Jean Shafiroff, Elsie McCabe Thompson, Katrina Peebles and Stanley Rumbough. (Photo: Owen Hoffmann/PMC)

"Here's a bad joke for you," Elsie McCabe Thompson, President of the Mission Society of New York City, said at their 96th annual Founding Families Gala. "What's the difference between a high school graduate and a college graduate? Well, the answer is a million dollars. That's the average lifetime earning gap!" Yes, it's a bad joke, but one that Mission takes to heart. Under McCabe Thompson's leadership for the last five years, Mission has been tackling the war on poverty with programs to inspire students to embrace learning. Monday night, at downtown's hip Capitale, Gala Co-Chairs Katrina Peebles, Stanley Rumbough, and Jean Shafiroff helped raise more than half a million dollars for them to do so.

Fiona and Stanley Druckenmiller were Honorary Chairs. Gregory Worrell, President of Scholastic Education, delivered the keynote address. James B. Peterson and Nanda Prabhakar presented the Youth Trailblazer award to Alex Newell. Peggy Jacobs Bader and Hollis F. Russell presented the Community Luminary award to Philson Warner. Mission board members Jay Moorhead & Pamela J. Newman honored the late Ellsworth Stanton III with the Founders' Legacy Award, and Matthew W. Mamak, Chairman of the Board, delivered the night's Board Leadership remarks. DJ Ty Sunderland, comedian Dana Goldberg and Broadway stars Jonathan Burke, Nick Rashad Burroughs, and Alex Newell provided entertainment.

McCabe Thompson described her own learning disability battles to the room: "By seventh grade I was failing... I thought I had very little potential but thanks to a few kind individuals and my mom who understood that all young people are worthy, I charged forward despite dyslexia, dysgraphia and acute ADD. The only real difference, you may find surprising, between me and the children Mission serves, is that I had access to educational opportunity and a few adults who believed in me and saw potential even before I did certainly before Harvard law school ever did."

Philson Warner and Alex Newell. (Photo: Owen Hoffmann/PMC)

The Minisink charter school that McCabe Thompson has been championing was recently authorized by the state to open in 2020. That means, she said, "Mission can take the blessings we have learned about delivering our award winning curriculum directly into the classroom. The school with its tiny class size of only 12 students per classroom and specialized hands on learning techniques will serve as an incubator for new ideas as to what is possible in public education for our city and for our country.Our next initiative is to expand to the K16 realm."

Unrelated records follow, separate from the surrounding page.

Sr2TmNbO6 (space group Fm-3m), Nb vacancy, in the growth that favours it most
functional: ML-r2SCAN with HSE06 band edges
remark: further charges may be stable
ΔHf (EF = E_VBM + Eg/2): 4.5 eV

Cu₂GaAlSe₂S₂ (space group C2, no. 5), Mg incorporated on the Al sublattice (Mg_Al), defect formation energy minimized over growth conditions
functional: ML-r2SCAN with HSE06 band edges
remark: further charges may be stable
ΔHf (EF = E_VBM + Eg/2): 0.0 eV

La₆Zn₂O₆Te₂Se₃ (space group Imm2, no. 44), N incorporated on the Se sublattice (N_Se)
functional: an ML model of the study of a defect (r2SCAN, against HSE06's band edges, with one trapped carrier's self-interaction removed)
remark: further charges may be stable
defect formation energy at mid-gap under the most favorable growth conditions: 2.2 eV

silver scandium selenide (AgSc₅Se₈) (space group P4̄2m, no. 111), Ag vacancy defect (Vac_Ag), defect formation energy minimized over growth conditions
functional: ML-r2SCAN+rVV10 with HSE06 band edges
remark: further charges may be stable
ΔHf (EF = E_VBM + Eg/2): 0.0 eV

EuCu2SiS4 (space group I-42m), O on S's site, in the growth that favours it most
functional: ML-r2SCAN+rVV10 with HSE06 band edges
remark: further charges may be stable
ΔHf (EF = E_VBM + Eg/2): 1.3 eV

silicon (space group Cmcm, no. 63), substitutional Sn (Sn_Si)
functional: an ML model of the study of a defect (r2SCAN, against HSE06's band edges)
remark: further charges may be stable
defect formation energy at mid-gap under the most favorable growth conditions: 0.5 eV

Ba2CaO3 (space group P-3m1), interstitial P
functional: an ML model of the study of a defect (r2SCAN, against HSE06's band edges)
remark: further charges may be stable
defect formation energy at mid-gap under the most favorable growth conditions: 0.7 eV

lithium tetrachlorogallate (space group P2₁/c, no. 14), interstitial H (Hᵢ)
functional: an ML model of the study of a defect (r2SCAN+rVV10, against HSE06's band edges)
remark: further charges may be stable
defect formation energy at mid-gap under the most favorable growth conditions: 1.6 eV

calcium scandium sulfide (CaSc₂S₄) (space group Pnma, no. 62), Ti incorporated on the Sc sublattice (Ti_Sc), defect formation energy minimized over growth conditions
functional: ML-r2SCAN with HSE06 band edges
remark: further charges may be stable
ΔHf (EF = E_VBM + Eg/2): 0.1 eV

thorium selenide (Th₂Se₅) (space group Pbcn, no. 60), S incorporated on the Se sublattice (S_Se), defect formation energy minimized over growth conditions
functional: ML-r2SCAN with HSE06 band edges
remark: further charges may be stable
ΔHf (EF = E_VBM + Eg/2): 0.2 eV

LiSr₇GdMg₇O₁₆ (space group Pm, no. 6), antisite Gd on the Sr sublattice (Gd_Sr), defect formation energy minimized over growth conditions
functional: ML-r2SCAN with HSE06 band edges
remark: further charges may be stable
ΔHf (EF = E_VBM + Eg/2): -1.3 eV

tin tungsten oxide (Sn₅W₈O₂₂) (space group P6₃/m, no. 176), interstitial Cl (Clᵢ), defect formation energy minimized over growth conditions
functional: ML-r2SCAN with HSE06 band edges
remark: further charges may be stable
ΔHf (EF = E_VBM + Eg/2): 2.0 eV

Yes, McCabe Thompson wants to put that million dollar potential into the hands of all. She wants to make her students the first in their families to go to college, the first to learn English and to create new civic leaders to carry on the work of lifting all to lift the nation.

She lifts up the lives of those who support Mission as well. "We're here tonight to change the lives of the children we serve," said Gala Co-Chair Jean Shafiroff.

Added Gala Co-Chair Katrina Peebles, "We could not be prouder to have you as our guests, and to stand behind the life-changing work of Mission."